According to the text about the fraternity Lambda, which drugs does it name as seized by Riverside police during the 2001 raid on the house at UC Riverside?
Text section: Begin
Part of the dispute revolved around which group was the first Asian fraternity to spread nationally.
Both frats, which had also clashed at UC Davis, were suspended by San Jose State. A warrant has been issued for a man who has never been caught, according to the San Jose Mercury News. Police said a “code of silence” among witnesses had made it tough to crack the case.
In 2002, police in Austin, Texas, arrested a Lambda member after he allegedly fired six shots at the frat house during a fight, according to the campus newspaper.
And Riverside police seized LSD, ecstasy and other drugs during a 2001 raid on Lambda’s house at UC Riverside, according to news reports. The chapter president, who police said sold drugs to an undercover cop, later pleaded guilty to possession of ecstasy.
Lambda members say such episodes are rare in the group’s 24-year history.
Text section: End
Available data: Begin
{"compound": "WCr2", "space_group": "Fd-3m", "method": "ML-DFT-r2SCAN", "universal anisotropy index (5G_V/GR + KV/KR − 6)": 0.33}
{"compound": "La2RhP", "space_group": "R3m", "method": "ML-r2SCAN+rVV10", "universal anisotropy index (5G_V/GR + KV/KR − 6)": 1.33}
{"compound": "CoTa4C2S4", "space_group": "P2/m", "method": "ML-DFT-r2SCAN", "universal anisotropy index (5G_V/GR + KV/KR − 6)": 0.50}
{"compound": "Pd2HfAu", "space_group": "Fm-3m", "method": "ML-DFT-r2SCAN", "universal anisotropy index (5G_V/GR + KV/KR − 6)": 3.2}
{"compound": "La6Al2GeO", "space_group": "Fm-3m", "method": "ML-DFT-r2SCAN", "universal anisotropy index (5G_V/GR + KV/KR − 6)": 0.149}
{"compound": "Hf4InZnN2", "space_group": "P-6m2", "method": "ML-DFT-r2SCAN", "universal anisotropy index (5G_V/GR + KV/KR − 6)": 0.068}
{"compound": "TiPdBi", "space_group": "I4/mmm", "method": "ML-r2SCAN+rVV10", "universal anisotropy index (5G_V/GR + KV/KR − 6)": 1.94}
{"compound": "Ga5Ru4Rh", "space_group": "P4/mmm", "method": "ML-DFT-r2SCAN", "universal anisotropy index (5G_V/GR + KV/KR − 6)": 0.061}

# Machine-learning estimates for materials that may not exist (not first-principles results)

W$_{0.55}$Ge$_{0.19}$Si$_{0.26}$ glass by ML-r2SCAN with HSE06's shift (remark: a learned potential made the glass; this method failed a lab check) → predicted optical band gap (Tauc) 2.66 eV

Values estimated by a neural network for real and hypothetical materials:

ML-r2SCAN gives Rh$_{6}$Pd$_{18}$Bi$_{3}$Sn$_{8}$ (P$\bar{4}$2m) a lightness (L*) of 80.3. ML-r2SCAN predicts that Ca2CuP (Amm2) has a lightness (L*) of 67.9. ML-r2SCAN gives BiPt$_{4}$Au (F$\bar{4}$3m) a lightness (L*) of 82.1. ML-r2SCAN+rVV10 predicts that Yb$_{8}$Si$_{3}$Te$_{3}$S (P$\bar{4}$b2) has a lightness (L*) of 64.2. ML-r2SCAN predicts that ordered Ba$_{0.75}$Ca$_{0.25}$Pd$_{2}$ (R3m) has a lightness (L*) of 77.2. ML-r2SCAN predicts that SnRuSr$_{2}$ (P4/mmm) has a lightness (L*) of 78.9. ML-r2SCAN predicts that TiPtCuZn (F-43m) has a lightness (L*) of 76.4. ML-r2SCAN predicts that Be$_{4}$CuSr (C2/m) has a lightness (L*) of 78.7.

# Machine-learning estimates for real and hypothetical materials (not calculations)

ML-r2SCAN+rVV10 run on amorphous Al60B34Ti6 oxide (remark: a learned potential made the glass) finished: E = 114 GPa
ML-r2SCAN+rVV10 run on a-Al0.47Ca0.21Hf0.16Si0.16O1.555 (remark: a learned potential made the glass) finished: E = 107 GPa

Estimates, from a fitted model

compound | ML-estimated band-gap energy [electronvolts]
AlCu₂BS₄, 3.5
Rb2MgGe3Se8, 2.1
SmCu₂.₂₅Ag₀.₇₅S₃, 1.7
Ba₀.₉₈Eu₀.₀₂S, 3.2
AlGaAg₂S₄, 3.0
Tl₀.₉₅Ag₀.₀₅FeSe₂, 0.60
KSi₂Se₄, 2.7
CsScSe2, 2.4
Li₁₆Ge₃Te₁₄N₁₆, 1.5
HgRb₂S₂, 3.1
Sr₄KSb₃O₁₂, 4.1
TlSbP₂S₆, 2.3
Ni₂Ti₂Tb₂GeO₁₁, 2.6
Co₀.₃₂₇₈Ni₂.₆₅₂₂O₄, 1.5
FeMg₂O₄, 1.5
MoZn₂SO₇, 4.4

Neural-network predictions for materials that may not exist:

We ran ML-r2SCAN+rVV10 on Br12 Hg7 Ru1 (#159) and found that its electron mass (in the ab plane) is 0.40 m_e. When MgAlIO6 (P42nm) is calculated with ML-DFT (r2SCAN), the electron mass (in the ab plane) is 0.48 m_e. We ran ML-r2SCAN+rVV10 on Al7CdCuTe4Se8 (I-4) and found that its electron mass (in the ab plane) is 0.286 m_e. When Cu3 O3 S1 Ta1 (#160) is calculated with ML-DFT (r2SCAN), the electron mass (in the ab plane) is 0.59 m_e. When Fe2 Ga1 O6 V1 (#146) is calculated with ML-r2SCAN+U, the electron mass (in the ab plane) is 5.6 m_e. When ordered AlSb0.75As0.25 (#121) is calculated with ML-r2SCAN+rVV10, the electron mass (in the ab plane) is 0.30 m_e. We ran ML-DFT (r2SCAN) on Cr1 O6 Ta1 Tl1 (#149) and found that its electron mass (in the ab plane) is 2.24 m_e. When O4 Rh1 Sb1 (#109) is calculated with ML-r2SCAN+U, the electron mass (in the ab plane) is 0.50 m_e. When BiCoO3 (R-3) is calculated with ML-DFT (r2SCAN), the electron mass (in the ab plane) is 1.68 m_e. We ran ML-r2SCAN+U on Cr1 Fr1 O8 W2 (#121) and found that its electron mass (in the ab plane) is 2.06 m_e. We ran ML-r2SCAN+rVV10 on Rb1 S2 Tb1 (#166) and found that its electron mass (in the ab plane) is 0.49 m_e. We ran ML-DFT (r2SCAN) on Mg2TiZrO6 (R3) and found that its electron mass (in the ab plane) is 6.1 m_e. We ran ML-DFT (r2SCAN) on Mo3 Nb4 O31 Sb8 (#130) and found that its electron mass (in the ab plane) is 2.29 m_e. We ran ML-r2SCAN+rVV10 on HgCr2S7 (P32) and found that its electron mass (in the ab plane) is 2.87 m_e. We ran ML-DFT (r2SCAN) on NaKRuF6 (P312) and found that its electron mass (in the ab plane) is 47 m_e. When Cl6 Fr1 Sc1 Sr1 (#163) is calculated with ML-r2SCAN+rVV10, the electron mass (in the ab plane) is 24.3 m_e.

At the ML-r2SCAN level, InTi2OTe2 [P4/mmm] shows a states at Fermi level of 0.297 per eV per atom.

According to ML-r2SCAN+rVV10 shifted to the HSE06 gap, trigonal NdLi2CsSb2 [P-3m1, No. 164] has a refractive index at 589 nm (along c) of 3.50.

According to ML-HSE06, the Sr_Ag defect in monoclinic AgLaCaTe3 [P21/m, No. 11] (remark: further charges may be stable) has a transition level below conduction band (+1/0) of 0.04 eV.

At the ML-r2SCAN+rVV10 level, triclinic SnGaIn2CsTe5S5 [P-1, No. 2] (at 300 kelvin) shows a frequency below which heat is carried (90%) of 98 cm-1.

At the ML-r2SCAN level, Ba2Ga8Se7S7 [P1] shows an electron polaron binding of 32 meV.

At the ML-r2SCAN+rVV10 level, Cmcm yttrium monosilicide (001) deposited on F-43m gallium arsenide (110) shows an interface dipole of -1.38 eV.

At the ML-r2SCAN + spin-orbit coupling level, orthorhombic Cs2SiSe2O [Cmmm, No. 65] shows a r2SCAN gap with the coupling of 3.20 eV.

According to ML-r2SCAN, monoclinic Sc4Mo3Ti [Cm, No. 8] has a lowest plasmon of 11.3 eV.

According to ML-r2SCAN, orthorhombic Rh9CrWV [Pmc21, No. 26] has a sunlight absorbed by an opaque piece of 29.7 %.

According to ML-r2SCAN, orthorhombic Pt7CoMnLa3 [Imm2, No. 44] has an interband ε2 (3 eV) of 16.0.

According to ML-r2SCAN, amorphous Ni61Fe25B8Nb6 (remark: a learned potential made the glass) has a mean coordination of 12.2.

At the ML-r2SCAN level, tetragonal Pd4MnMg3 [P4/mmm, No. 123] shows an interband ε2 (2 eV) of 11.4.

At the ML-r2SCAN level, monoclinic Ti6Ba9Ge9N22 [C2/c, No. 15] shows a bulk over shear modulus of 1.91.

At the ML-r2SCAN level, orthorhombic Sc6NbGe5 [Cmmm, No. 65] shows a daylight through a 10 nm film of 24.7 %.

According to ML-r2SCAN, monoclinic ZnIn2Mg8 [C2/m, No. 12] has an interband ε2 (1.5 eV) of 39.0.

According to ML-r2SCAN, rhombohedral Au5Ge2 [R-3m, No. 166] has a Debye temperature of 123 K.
Available data: End
■ Expected output
LSD and ecstasy